The second Borel-Cantelli lemma #
This file contains the second Borel-Cantelli lemma which states that, given a sequence of
independent sets (sₙ)
in a probability space, if ∑ n, μ sₙ = ∞
, then the limsup of sₙ
has
measure 1. We employ a proof using Lévy's generalized Borel-Cantelli by choosing an appropriate
filtration.
Main result #
ProbabilityTheory.measure_limsup_eq_one
: the second Borel-Cantelli lemma.
Note: for the first Borel-Cantelli lemma, which holds in general measure spaces (not only
in probability spaces), see MeasureTheory.measure_limsup_eq_zero
.
theorem
ProbabilityTheory.iIndepFun.indep_comap_natural_of_lt
{Ω : Type u_1}
{m0 : MeasurableSpace Ω}
{μ : MeasureTheory.Measure Ω}
[MeasureTheory.IsProbabilityMeasure μ]
{ι : Type u_2}
{β : Type u_3}
[LinearOrder ι]
[mβ : MeasurableSpace β]
[NormedAddCommGroup β]
[BorelSpace β]
{f : ι → Ω → β}
{i : ι}
{j : ι}
(hf : ∀ (i : ι), MeasureTheory.StronglyMeasurable (f i))

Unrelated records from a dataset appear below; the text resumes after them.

First-principles data

According to r2SCAN, PtRuCrMo (space group Pmmm) has a stiffness matrix element C$_{44}$ of 178 GPa, a stiffness matrix element C$_{55}$ of 193 GPa and a stiffness matrix element C$_{66}$ of 153 GPa.
According to r2SCAN, ZnRhSrGe$_2$ (space group I$\bar{4}$m2) has a real dielectric function ε$_1$(633 nm) of 4.5 and an imaginary relative permittivity (2nk) at 633 nm of 8.2.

Computed values

1. Pt₂PdGe₂ in Amm2, #38, at 2.5 gigapascals: DFT (PBE) unit-cell edge length a 7.687 Å, b 3.403 Å, unit-cell edge length c 12.40 Å, calculated density 13.14 g/cc, average nearest-neighbor distance 2.566 Å, average distance from the Pd site to its 10 nearest neighbors 2.750 Å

{"compound": "yttrium aluminum selenide Y₂Al₂Se", "space_group": "R3̄m", "method": "TM", "atomic volume [Å³/atom]": 22.6}
{"compound": "VTi₂C₂Si", "space_group": "P3m1", "method": "r2SCAN+SOC", "atomic volume [Å³/atom]": 11.4}
{"compound": "scandium platinum phosphide ScPtP", "space_group": "F4̄3m", "method": "DFT-r2SCAN", "calculated smallest direct gap [eV]": 0.323}
{"compound": "Cs2Na3LiSbAs", "space_group": "Pm", "method": "PET-OMat-S (machine-learned potential)", "lowest Γ-point phonon frequency excluding acoustic modes (imaginary reported as negative) [cm⁻¹]": 28.69}
{"compound": "mercury copper selenide HgCuSe₂", "space_group": "P3m1", "method": "DFT-r2SCAN", "remark": "without LO-TO splitting", "maximum zone-center phonon frequency (no LO-TO splitting) [cm⁻¹]": 202}
{"compound": "barium strontium zinc arsenide BaSrZnAs₂", "space_group": "Cmc2₁", "method": "DFT-PBEsol", "E_form [eV atom⁻¹]": -0.98}
{"compound": "copper aluminum gallium germanide Cu₄Al₃GaGe₄", "space_group": "I4mm", "method": "DFT-HSE06", "E_form [eV atom⁻¹]": 0.01}
{"compound": "Si3GeO8", "space_group": "Cc", "method": "DFT-r2SCAN", "max. Γ phonon freq. (computed cell) [cm⁻¹]": 1189, "SiO₂–GeO₂ mixing energy (C2/c endmembers as reference) [meV atom⁻¹]": 6.835}
{"compound": "OsRbCsO₂F₄", "space_group": "Cm", "system": "+3% biaxial strain in the (001) plane, other dimensions held", "method": "DFT-PBEsol", "strain-induced change in total energy [meV atom⁻¹]": 5.475, "⟨σ∥⟩ (tension positive) [GPa]": 1.514}
{"compound": "Ge₈S₃SeTe₄", "space_group": "R3̄m", "method": "DFT-r2SCAN", "atomic volume [Å³/atom]": 23.4}
{"compound": "MgBeHg2Te4", "space_group": "I-42m", "method": "DFT-PBEsol", "remark": "doubtful", "one-third of the trace of the high-frequency dielectric tensor": 10.40, "long-wavelength refractive index n∞ averaged over polarisation directions": 3.225}
{"compound": "Hf2Ti3NbN6", "space_group": "P-3m1", "method": "DFT-PBEsol", "E_form [eV atom⁻¹]": -1.77}
{"compound": "VAg₃S₂Se₂", "space_group": "Cmm2", "system": "on the lattice of Na3VS2Se2", "method": "DFT-PBEsol", "lowest Γ-point phonon frequency excluding acoustic modes (imaginary reported as negative) [cm⁻¹]": -81.35}
{"compound": "MgZrGa6", "space_group": "P4/mmm", "method": "DFT-r2SCAN", "electrical resistivity at 300 K [μΩ cm]": 20.7}
{"compound": "RbVBr3", "space_group": "P63/mmc", "method": "DFT (LDA)", "remark": "not the ground state", "largest local magnetic moment (spin contribution) [Bohr magnetons]": 2.748, "expt.": "ordered moment = 1.53 μB (for V, neutron diffraction)"}
{"compound": "La2FeZnO6", "space_group": "R-3", "system": "at 5 GPa", "method": "DFT-PBEsol", "(V − V0)/V0 [%]": -2.619}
Calculated properties

Compound; Space group; System; Theory; Remark; Result; experiment
KPd2P2; I4/mmm, tetragonal; -; BEEF-vdW; -; volume 22.3 Å³/atom; -
Ti4AuAsO2; P-6m2; -; PBEsol; -; formation energy -1.58 eV/atom; -
Cs4SiCN4; C2/m, monoclinic; -; PBEsol; -; formation energy -0.29 eV/atom; -
BaSr3Zn2; P4mm; -; LDA; -; density of states within about 0.2 eV of the Fermi level 0.793 states/eV per atom; -
HgF (mercury(I) fluoride); I4/mmm, tetragonal; under 2 GPa; HSE06+D3; -; lowest optical phonon at the zone centre (negative if imaginary) 39.98 cm⁻¹; -
Mg2PtAg; P4/mmm, tetragonal; -; r2SCAN; -; "resistivity from phonons at 300 K (in the basal plane) 6.016 μΩ cm; resistivity from phonons at 300 K (along c) 5.731 μΩ cm; electron-phonon coupling constant λ 0.306; electrons' mean free path at 300 K 19.53 nm"; -
alpha-bismuth trioxide; -; -; r2SCAN; -; "shortest distance from O to its first shell of neighbours 2.125 Å; longest distance from O to its first shell of neighbours 2.638 Å"; -
Lu2Zr2Ag; I4/mmm, tetragonal; in the Sc2Zr2Ag lattice; SevenNet-0 (machine-learned potential); -; lowest optical phonon at the zone centre (negative if imaginary) 56.47 cm⁻¹; -
Ag4Pb2S2Te3Se; P1; -; HSE06; -; volume 30.5 Å³/atom; -
TiNbGe; P4/nmm; -; r2SCAN; doubtful; "Drude plasma energy (along c) 2.891 eV; resistivity times mean free path, ρλ (along c) 25.72 10⁻¹⁶ Ω m²"; -
Si; C2/m; +1% uniaxial strain along [100]; r2SCAN; without LO-TO splitting; highest zone-center phonon 541 cm-1; unstrained Si (Fd-3m): highest zone-centre phonon = 521 cm⁻¹ (at room temperature, by Raman spectroscopy)
Zr6AgIn; Pm-3, cubic; -; LDA; -; volume 20.5 Å³/atom; -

Within r²SCAN+rVV10, an In2Se3-tet/WSe2 heterobilayer is found to have an interlayer binding energy of 14.5 meV/Å², an interface spacing of 3.52 angstrom and an interface dipole Δ of 0.0176 eV.

Within r²SCAN+rVV10, a HfSSe/PtTe2 heterobilayer (remark: unreliable, as it has next to no gap) is found to have an interlayer binding energy of 14.4 meV/Å², an interface spacing of 3.58 angstrom and an interface dipole Δ of 0.262 eV.

a phosphorene/In2Se3-tet heterobilayer was studied in r²SCAN+rVV10, where its interlayer binding energy equals 15.0 meV/Å², its interface spacing equals 3.49 angstrom and its interface dipole Δ equals 0.0536 eV.

Within r²SCAN+rVV10, a WS2/HfS2 heterobilayer is found to have an interlayer binding energy of 15.8 meV/Å², an interface spacing of 3.38 angstrom and an interface dipole Δ of -0.0279 eV.

Within r²SCAN+rVV10, a HfSe2/W0.75Mo0.25Te2 heterobilayer (remark: unreliable, as it has next to no gap) is found to have an interlayer binding energy of 15.6 meV/Å², an interface spacing of 3.65 angstrom and an interface dipole Δ of 0.137 eV.

Within r²SCAN+rVV10, a WTeS/WTe2 heterobilayer is found to have an interlayer binding energy of 17.9 meV/Å², an interface spacing of 3.62 angstrom and an interface dipole Δ of 0.137 eV.

a PtSeS/PtSeTe heterobilayer was studied in r²SCAN+rVV10, where its interlayer binding energy equals 15.7 meV/Å², its interface spacing equals 3.46 angstrom and its interface dipole Δ equals 0.410 eV.

Within r²SCAN+rVV10, a ZrS2/SiH heterobilayer (remark: unreliable, as it has next to no gap) is found to have an interlayer binding energy of 8.66 meV/Å², an interface spacing of 2.66 angstrom and an interface dipole Δ of 0.0407 eV.

Within r²SCAN+rVV10, a WSe2/W0.75Mo0.25Te2 heterobilayer is found to have an interlayer binding energy of 17.4 meV/Å², an interface spacing of 3.72 angstrom and an interface dipole Δ of 0.0517 eV.

Within r²SCAN+rVV10, a BiITe/antimonene heterobilayer is found to have an interlayer binding energy of 12.0 meV/Å², an interface spacing of 3.68 angstrom and an interface dipole Δ of -0.0161 eV.

a CdI2/SnSe2 heterobilayer was studied in r²SCAN+rVV10, where its interlayer binding energy equals 10.6 meV/Å², its interface spacing equals 3.67 angstrom and its interface dipole Δ equals -0.0685 eV.

Within r²SCAN+rVV10, a MoTeS/W0.75Mo0.25S2 heterobilayer is found to have an interlayer binding energy of 17.9 meV/Å², an interface spacing of 3.36 angstrom and an interface dipole Δ of 0.0686 eV.

a PtTeSe/ZrS2 heterobilayer was studied in r²SCAN+rVV10, where its interlayer binding energy equals 14.5 meV/Å², its interface spacing equals 3.31 angstrom and its interface dipole Δ equals -0.0644 eV.

Within r²SCAN+rVV10, a HfSeS/WSSe heterobilayer is found to have an interlayer binding energy of 15.6 meV/Å², an interface spacing of 3.51 angstrom and an interface dipole Δ of 0.0518 eV.

Within r²SCAN+rVV10, PtTeS on PtS2 is found to have an interlayer binding energy of 15.3 meV/Å², an interface spacing of 3.25 angstrom and an interface dipole Δ of 0.125 eV.

Within r²SCAN+rVV10, a PtS2/WSSe heterobilayer is found to have an interlayer binding energy of 16.5 meV/Å², an interface spacing of 3.47 angstrom and an interface dipole Δ of 0.120 eV.

Within r²SCAN+rVV10, a BiTeI/WSi2N4 heterobilayer is found to have an interlayer binding energy of 14.3 meV/Å², an interface spacing of 3.51 angstrom and an interface dipole Δ of 0.0834 eV.

Within r²SCAN+rVV10, a MoSe2/W0.75Mo0.25Te2 heterobilayer is found to have an interlayer binding energy of 17.4 meV/Å², an interface spacing of 3.69 angstrom and an interface dipole Δ of 0.0938 eV.

a SnS2/MgAl2S4 heterobilayer was studied in r²SCAN+rVV10, where its interlayer binding energy equals 12.2 meV/Å², its interface spacing equals 3.49 angstrom and its interface dipole Δ equals 0.0503 eV.

a PtO2/PdS2 heterobilayer was studied in r²SCAN+rVV10, where its interlayer binding energy equals 16.9 meV/Å², its interface spacing equals 2.84 angstrom and its interface dipole Δ equals 0.245 eV.

Within r²SCAN+rVV10, a SnS2/MoTe2 heterobilayer (remark: unreliable, as it has next to no gap) is found to have an interlayer binding energy of 14.6 meV/Å², an interface spacing of 3.65 angstrom and an interface dipole Δ of 0.0528 eV.

Within r²SCAN+rVV10, a HfS2/MoTeSe heterobilayer is found to have an interlayer binding energy of 15.7 meV/Å², an interface spacing of 3.38 angstrom and an interface dipole Δ of 0.0587 eV.

Within r²SCAN+rVV10, a PtS2/MoSeS heterobilayer is found to have an interlayer binding energy of 16.1 meV/Å², an interface spacing of 3.35 angstrom and an interface dipole Δ of -0.00516 eV.

Within r²SCAN+rVV10, an InSe/ZnPS3 heterobilayer is found to have an interlayer binding energy of 12.4 meV/Å², an interface spacing of 3.52 angstrom and an interface dipole Δ of 0.0379 eV.

Within r²SCAN+rVV10, a ZrSe2/ZrS2 heterobilayer is found to have an interlayer binding energy of 13.7 meV/Å², an interface spacing of 3.33 angstrom and an interface dipole Δ of -0.0156 eV.

a ZrS2/MoTeSe heterobilayer was studied in r²SCAN+rVV10, where its interlayer binding energy equals 15.8 meV/Å², its interface spacing equals 3.35 angstrom and its interface dipole Δ equals 0.115 eV.

a ZrNBr/GaSe heterobilayer was studied in r²SCAN+rVV10, where its interlayer binding energy equals 12.6 meV/Å², its interface spacing equals 3.58 angstrom and its interface dipole Δ equals -0.0263 eV.

a WSSe/ZrSeS heterobilayer was studied in r²SCAN+rVV10, where its interlayer binding energy equals 15.7 meV/Å², its interface spacing equals 3.46 angstrom and its interface dipole Δ equals -0.0914 eV.

MoTeS on MoS2 was studied in r²SCAN+rVV10, where its interlayer binding energy equals 17.7 meV/Å², its interface spacing equals 3.36 angstrom and its interface dipole Δ equals 0.0305 eV.

a ZrSSe/W0.5Mo0.5Te2 heterobilayer was studied in r²SCAN+rVV10 (remark: unreliable, as it has next to no gap), where its interlayer binding energy equals 15.8 meV/Å², its interface spacing equals 3.66 angstrom and its interface dipole Δ equals 0.231 eV.

Within r²SCAN+rVV10, a ZrSSe/SiH heterobilayer (remark: unreliable, as it has next to no gap) is found to have an interlayer binding energy of 8.68 meV/Å², an interface spacing of 2.74 angstrom and an interface dipole Δ of 0.0749 eV.

Within r²SCAN+rVV10, MoS2 on HfSSe is found to have an interlayer binding energy of 15.8 meV/Å², an interface spacing of 3.41 angstrom and an interface dipole Δ of -0.00493 eV.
DFT results

formula; space group; case; functional; remark; result; observed
4H-stannic sulfide; P63mc, #186; -1% (0001) biaxial strain; DD-r²SCANH; -; calculated energy band gap 2.40 eV; unstrained SnS2 (4-layer polytype, P63mc): band gap = 2.22 eV (optical absorption)
triclinic OSSb2Se; P1, #1; -; LDA; -; "directionally averaged hole effective mass (harmonic mean) 0.247 m_e; modulus of rigidity (Hill average) 16.06 GPa; VRH-averaged elastic modulus E 41.58 GPa; Poisson's ratio from the Hill-averaged bulk and shear moduli 0.295; longitudinal acoustic velocity (polycrystalline average) 3.125 km s⁻¹; transverse elastic wave velocity in the polycrystal 1.686 km s⁻¹"; -
tetragonal Ca2OTe; P4/nmm, #129; -; PET-OMAD-S (machine-learned potential); -; "elastic stiffness coefficient c11 78.69 GPa; elastic stiffness coefficient c12 80.57 GPa; elastic stiffness coefficient c13 16.48 GPa; elastic stiffness coefficient c33 102.0 GPa; elastic stiffness coefficient c44 19.57 GPa"; -
Cu3C; P6322; -; SG4; -; "elastic stiffness coefficient c33 164.5 GPa; elastic stiffness coefficient c44 19.25 GPa; Poisson's ratio from the Hill-averaged bulk and shear moduli 0.436; longitudinal acoustic velocity (polycrystalline average) 4.744 km s⁻¹; transverse elastic wave velocity in the polycrystal 1.601 km s⁻¹; elastic Debye temperature θD 245.8 K"; -
B2 cobalt monoaluminide; Pm-3m, #221; sheared by +3.6% between the [110] and [001] axes; LDA; -; calculated energy band gap 0.00 eV; unstrained CoAl (Pm-3m): band gap = 0 eV (metallic, no gap)
N; Immm; at 3 GPa; HSE06+BSE; -; "lowest direct exciton binding energy 4.835 eV; photon energy of the first optically allowed exciton resonance 7.338 eV; refractive index at 589 nm including excitonic effects 1.544"; N2 (solid) at ambient pressure: refractive index = 1.22 (at 488 nm, 60 K)
orthorhombic C2GeSi9; Pmm2, #25; +2.4% strain along the [100] axis, no transverse cell relaxation; HSEsol; -; "strain energy 6.763 meV atom⁻¹; σ_uniaxial (tensile > 0) 5.425 GPa"; -
orthorhombic AgBiF2S; Cmcm, #63; -; r²SCAN; -; volume 19.6 Å³/atom; -
cubic AlInSc2; Fm-3m, #225; -; PET-OMat-S (machine-learned potential); -; formation energy per atom -0.41 eV per atom; -
orthorhombic NNbO2Sr; Ima2, #46; -; PBEsol; -; volume 13.0 Å³/atom; -
rhombohedral BiNa7O6; R3, #146; -; MACE-MPA-0 (machine-learned potential); -; K0 56 GPa; -
trigonal CuNiSb2; P-3m1, #164; -2% (11-20) biaxial strain; SCAN+rVV10; -; calculated energy band gap 0.00 eV; -
tetragonal PbTe2; I4/mcm, #140; -; GFN1-xTB (tight binding); -; frequency of the lowest Γ-point optical mode (negative values denote imaginary frequencies) -54.53 cm-1; -
Mg2ZrCu; I4/mmm; -; PET-OMat-S (machine-learned potential); -; volume 19.2 Å³/atom; -
tetragonal AgInPt2; P4/mmm, #123; -; LDA; -; volume 16.0 Å³/atom; -
rhombohedral Ir4P4STe3; R3, #146; -; HISS; -; frequency of the lowest Γ-point optical mode (negative values denote imaginary frequencies) 114.3 cm-1; -
Hf3TiO8; C2/m; -1.6% biaxial strain in the (001) plane; r²SCAN+D3(BJ); without LO-TO splitting; top zone-centre optical mode 822 cm-1; -
tetragonal Ba2GeO4 (dibarium germanate); I4/mmm, #139; uniaxial strain ε = +1% along [001]; HISS; -; calculated energy band gap 5.26 eV; -
Cu2Ga2SeTe3; C2; -3.6% biaxial strain in the (001) plane, other dimensions held; PET-OMat-S (machine-learned potential); -; "strain energy 27.31 meV atom⁻¹; direction-averaged in-plane stress σip (positive for tension) -4.904 GPa"; -
SrZrSO6; P312; +3.6% shear strain between [11-20] and [0001]; r²SCAN+D3(BJ)-ATM; -; calculated energy band gap 2.85 eV; -
In2Al3N5; R3m; +1% biaxial strain in the (0001) plane; SevenNet-0+D3(BJ) (machine-learned potential); -; "strain energy 2.793 meV atom⁻¹; direction-averaged in-plane stress σip (positive for tension) 3.529 GPa"; -
tetragonal AgInTe2 (silver indium ditelluride); I-42d, #122; uniaxial strain ε = +2.25% along [110]; r²SCAN; -; volume 34.3 Å³/atom; unstrained AgInTe2 (I-42d): volume = 33.02 Å³/atom (diffraction)
hexagonal AlBBaF2O3; P63/m, #176; -; r²SCAN+D4; -; volume 12.0 Å³/atom; volume = 12.12 Å³/atom (diffraction)
Y2CuAu; Fm-3m; -; WC; -; formation energy per atom -0.58 eV per atom; -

Computed values

## trigonal PbSnGe2 [P3m1], (11-20) face, 8.9 Å slab
PBE+D3(BJ) results
conduction band minimum below the vacuum level: 4.25 eV

## rhombohedral AgNO3 [R3c], Cd dopant on an Ag site (Cd_Ag), 25% Cd doping
DFT (LDA) results
remark: doubtful
net spin magnetic moment per cell: 0.185 μ_B
largest on-site spin moment: 0.043 μ_B

## wurtzite AlP [P63mc], (10-10) surface, 16.7 Å film
DFT-PBEsol results
conduction band minimum below the vacuum level: 3.97 eV

## WC-type MoN [P-6m2]
DFT-PBE results
total density of states (TDOS) at EF: 0.550 states/eV per atom
average vF: 6.286 10⁵ m/s

## YCI [C2/m], neutral Y vacancy, 24-atom cell, from the pure elements
optB88-vdW results
remark: doubtful: it includes the strain energy of another functional's geometry
defect formation energy: 4.11 eV

## CaHfPt2 [Amm2], (010) surface, 5.1 Å film
DFT-PBEsol results
E_vac − EF: 3.31 eV

## fcc Ni, (311) face, 9.4 Å slab
DFT-PBEsol results
E_vac − EF: 4.82 eV
measured: Ni (Fm-3m): work function = 5.01 eV (outgassed surface, photoelectric threshold)

## trigonal LuYO3 [P-3m1], Sr dopant on a Lu site (Sr_Lu), 1 out of 6
revPBE results
remark: doubtful: a missing or small moment may come from starting with too little spin, or none
net spin magnetic moment per cell: 0.000 μ_B
largest on-site spin moment: 0.000 μ_B

## orthorhombic Ni3W4 [Fmm2], Mn dopant on a W site (Mn_W) (site 4 of 4), 25% Mn doping
DFT-PBE results
a-axis lattice constant: 3.768 Å
cell parameter along the b axis: 3.769 Å
unit-cell parameter c: 26.35 Å
average nearest-neighbor distance at the 12-coordinate dopant site: 2.652 Å
volume change per atom: -4.335 %

## FeB-type TiSi [Pnma], Sb substituting for Si, 25% Sb
DFT-PBEsol results
a-axis lattice constant: 6.694 Å
cell parameter along the b axis: 3.720 Å
unit-cell parameter c: 5.080 Å
average nearest-neighbor distance at the 9-coordinate dopant site: 2.744 Å
volume change per atom: 9.090 %

## SnGeS4, 2D sheet
PW91 results
computed bandgap energy: 0.99 eV

## orthorhombic ZrHfC [Pmn2_1]
PET-OMat-S (machine-learned potential) results
remark: without LO-TO splitting
top zone-centre optical mode: 591 1/cm

## A15 V3Sn [Pm-3n]
DFT (LDA) results
remark: doubtful
density of electronic states g(E) within roughly 0.4 eV on either side of the Fermi level: 1.251 states/eV per atom

## triclinic BiSb3Se2Te4 [P1], neutral Te vacancy (V_Te) (next to 1 Bi and 5 Sb), 30-atom supercell
PBE+D3(BJ) results
mean radial shift ⟨Δr⟩ of the defect's first neighbours (negative if inward): -0.137 Å
largest atomic shift in the host crystal: 0.462 Å

## Sn5GeSi4 [Cm], neutral Si vacancy (next to 3 Ge and 1 Sn), 30-atom cell
DFT-PBEsol results
density of electronic states g(E) within roughly 0.4 eV on either side of the Fermi level: 0.243 states/eV per atom

## orthorhombic Nb2TaSb [Ama2]
DFT (r2SCAN) results
density of electronic states g(E) within roughly 0.4 eV on either side of the Fermi level: 0.491 states/eV per atom
alloy formation enthalpy from the Pm-3n parent compounds Nb3Sb and Ta3Sb: 0.642 meV/atom

## Hf2CN [Pmmn], (010) surface, 4.6 Å film
DFT-PBE results
E_vac − EF: 2.50 eV

## orthorhombic NiTiSi2 [Pmn2_1], (100) face, 3.8 Å slab
DFT-PBE results
specific surface energy: 1.44 J/m^2

## tetragonal Al5P4As [I-4], (100) face, 4.4 Å slab
DFT-PBEsol results
mean NN distance: 2.316 Å
slab thickness d between the centres of the outermost atoms: 3.114 Å
shortest nearest-neighbor distance: 2.271 Å

## cubic PtBaP [P2_13], neutral P vacancy (V_P), 24-atom supercell
DFT (LDA) results
density of electronic states g(E) within roughly 0.4 eV on either side of the Fermi level: 0.408 states/eV per atom

## SnGeSi10 [P1], neutral Li interstitial, 24-atom cell, from the pure elements
DFT-PBEsol results
remark: doubtful: it includes the strain energy of another functional's geometry
defect formation energy: -0.04 eV

## orthorhombic ZrWSi2 [Pmc2_1], (010) face, 5.0 Å slab
r2SCAN+SOC results
remark: doubtful: it includes the strain energy of another functional's geometry
specific surface energy: 1.96 J/m^2

## HfCoPt6 [P4/mmm], Ga substituting for Co, 1 in 4
DFT-PBEsol results
a-axis lattice constant: 3.928 Å
unit-cell parameter c: 7.814 Å
average nearest-neighbor distance at the 12-coordinate dopant site: 2.763 Å
volume change per atom: 0.506 %

## HgTe, (110) slab, thickness t ≈ 7 Å
DFT-PBE results
a-axis lattice constant: 4.699 Å
cell parameter along the b axis: 6.645 Å
mean NN distance: 2.827 Å
thickness d from the bottommost to the topmost atom: 5.070 Å

## monoclinic AlGaIn2As4 [Cm], (010) face, 8.4 Å slab
MS2 results
ionisation energy: 5.24 eV

## orthorhombic WHfO5 [Pmm2]
DFT-PBE results
formation energy from the elements: -2.66 eV atom⁻¹

## Pb3SeTe2 [P-3m1], (10-10) surface, 3.9 Å film
DFT (LDA) results
E_vac − EF: 4.31 eV

## monoclinic Cs2H4AsPO8 [Pm]
r2SCAN+D3(BJ) results
mean high-frequency relative permittivity: 2.412
isotropically averaged refractive index n(λ → ∞): 1.553

## P-AuBr, biaxially strained by +1.2% in the (001) plane
DFT (r2SCAN) results
computed maximum bandgap in the neighbourhood of the Fermi energy: 1.796 eV
computed highest occupied to lowest unoccupied eigenvalue gap: 1.796 eV

## tetragonal SnSiC2 [P-4m2], neutral Sn vacancy (V_Sn), 32-atom supercell
DFT (r2SCAN) results
mean radial shift ⟨Δr⟩ of the defect's first neighbours (negative if inward): 0.028 Å
largest atomic shift in the host crystal: 0.203 Å

## PbCdTe2 [R-3m], (11-20) surface, 8.8 Å film
DFT-PBE results
conduction band minimum below the vacuum level: 4.14 eV

## HfTi7Si8 [Pm], neutral Ti vacancy (site 1 of 7), 32-atom cell
DFT (r2SCAN) results
density of electronic states g(E) within roughly 0.4 eV on either side of the Fermi level: 0.444 states/eV per atom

(hfi : ProbabilityTheory.iIndepFun (fun (x : ι) => mβ) f μ)
(hij : i < j)
:
ProbabilityTheory.Indep (MeasurableSpace.comap (f j) mβ) (↑(MeasureTheory.Filtration.natural f hf) i) μ
theorem
ProbabilityTheory.iIndepFun.condexp_natural_ae_eq_of_lt
{Ω : Type u_1}
{m0 : MeasurableSpace Ω}
{μ : MeasureTheory.Measure Ω}
[MeasureTheory.IsProbabilityMeasure μ]
{ι : Type u_2}
{β : Type u_3}
[LinearOrder ι]
[mβ : MeasurableSpace β]
[NormedAddCommGroup β]
[BorelSpace β]
{f : ι → Ω → β}
{i : ι}
{j : ι}
[SecondCountableTopology β]
[CompleteSpace β]
[NormedSpace ℝ β]
(hf : ∀ (i : ι), MeasureTheory.StronglyMeasurable (f i))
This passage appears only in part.